■ Directions for this task: Write out every line exactly, from the first line of the records below through the line that contains "rhombohedral Gd₂Fe₁₇B₃ (R-3m, No.".

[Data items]
DFT results

In the lab, Cs2SnI6 (Fm-3m) shows a volume of 43.67 Å³/atom (293 K, diffraction). Within LDA, Cs₂SnI₆ double perovskite is found to have a volume of 40.1 Å³/atom.

rhombohedral Co₂CuAl₂ (R-3m, No. 166) (-2.4% biaxial strain in the (0001) plane) was studied in PBEsol, where its net magnetic moment equals 0.40 μB/atom.

rhombohedral Gd₂Fe₁₇B₃ (R-3m, No. 166) was studied in PBE+U, where its largest spin moment on one atom equals 7.060 μB.

rhombohedral Hg₂SeTe (R3m, No. 160) was studied in optB88-vdW (remark: without LO-TO splitting), where its highest zone-center phonon frequency equals 150 cm-1.

orthorhombic RhCo₃ (Cmmm, No. 65) was studied in revPBE, where its net magnetic moment equals 1.47 μB/atom.

tetragonal La₂CuS₄ (I4/mmm, No. 139) was studied in PBE, where its density of states within about 0.2 eV of the Fermi level equals 0.187 states/eV per atom.

Measurements on HfB2 (P6/mmm) find a volume of 9.90 Å³/atom (diffraction). Within r2SCAN, hexagonal HfB₂ is found to have a volume of 9.9 Å³/atom.

Ir3Ge7-type Mo₃Sb₇ (at 4 GPa) was studied in AM05 (remark: doubtful), where its density of states within about 0.4 eV of the Fermi level equals 0.715 states/eV per atom.

A freestanding sheet of Bi₂STe₂ was studied in HSE03 (remark: doubtful), where its ionization energy equals 6.49 eV.

Within PBE+D3, rhombohedral InGaSe₂ (R3m, No. 160) is found to have a shear modulus (Hill average) of 15.58 GPa, a Young's modulus (Hill average) of 39.48 GPa, an elastic constant C11 of 72.89 GPa, an elastic constant C12 of 21.40 GPa and an elastic constant C13 of 12.08 GPa.

tetragonal CdZnTe₂ (P-4m2, No. 115) (-3% biaxial strain in the (001) plane) was studied in revTPSS, where its mean electron effective mass equals 0.09 m_e.

Within revPBE, a sheet of HfSnSeS3 is found to have an electron affinity of 6.05 eV.

rhombohedral KNbO₃ (R3m, No. 160) (+0.5% uniaxial strain along [11-20]) was studied in RPBE (remark: doubtful), where its hole mass (harmonic mean over directions) equals 1.685 m_e.

When As (R-3m) is measured, the bulk modulus is 41.2 GPa (single crystal, single-crystal X-ray diffraction in helium at room temperature). As (C2/m) was studied in PBE+D3, where its bulk modulus equals 81 GPa.

Within PBE, Hf4SO7 (P1) (-2% uniaxial strain along [010]) (remark: doubtful) is found to have a hole mass (harmonic mean over directions) of 1.892 m_e.

hexagonal KGaSnO₄ (P6₃, No. 173) was studied in PBEsol (remark: without LO-TO splitting), where its highest zone-center phonon frequency equals 885 cm-1.

MoCrB4 (P6/mmm) (+2.25% uniaxial strain along [1-100], other dimensions held) was studied in PBE, where its mean distance to the nearest neighbour equals 1.957 Å, its shortest distance from Cr to its first shell of neighbours equals 2.302 Å and its longest distance from Cr to its first shell of neighbours equals 2.327 Å.

Al2AsP (P-4m2) (+3% uniaxial strain along [001]) was studied in PET-OMAD-S (machine-learned potential), where its energy relative to the unstrained cell equals 4.478 meV/atom and its uniaxial stress, positive in tension equals 2.282 GPa.

Within MACE-MPA-0 (machine-learned potential), monoclinic Zn₆MoWN₈ (Pm, No. 6) is found to have a volume of 12.6 Å³/atom.

Within LDA, a sheet of GeS (+2.4% uniaxial strain in its plane, at right angles to a shortest lattice vector, other dimensions held) is found to have a lowest optical phonon at the zone centre (negative if imaginary) of 81.06 cm⁻¹.

InMo3 (Fm-3m) was studied in PET-MAD-S 1.6 (machine-learned potential), where its lowest optical phonon at the zone centre (negative if imaginary) equals 131.9 cm⁻¹.

Within r2SCAN+D3(BJ)-ATM, tetragonal CdZnSe₂ (P-4m2, No. 115) is found to have a shear modulus (Hill average) of 20.82 GPa, a Young's modulus (Hill average) of 55.97 GPa, an elastic constant C11 of 93.47 GPa, an elastic constant C12 of 32.55 GPa and an elastic constant C13 of 51.86 GPa.

A freestanding sheet of Zr₄S₅Se₃ was studied in PBE, where its ionization energy equals 5.83 eV.

MnPSe3 (C2/m) (on the lattice of MnPS3) was studied in rev-vdW-DF2, where its mean distance to the nearest neighbour equals 2.277 Å and its mean distance from the Se site to its first shell of neighbours equals 2.196 Å.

■ Answer for this exercise:
DFT results

In the lab, Cs2SnI6 (Fm-3m) shows a volume of 43.67 Å³/atom (293 K, diffraction). Within LDA, Cs₂SnI₆ double perovskite is found to have a volume of 40.1 Å³/atom.

rhombohedral Co₂CuAl₂ (R-3m, No. 166) (-2.4% biaxial strain in the (0001) plane) was studied in PBEsol, where its net magnetic moment equals 0.40 μB/atom.

rhombohedral Gd₂Fe₁₇B₃ (R-3m, No. 166) was studied in PBE+U, where its largest spin moment on one atom equals 7.060 μB.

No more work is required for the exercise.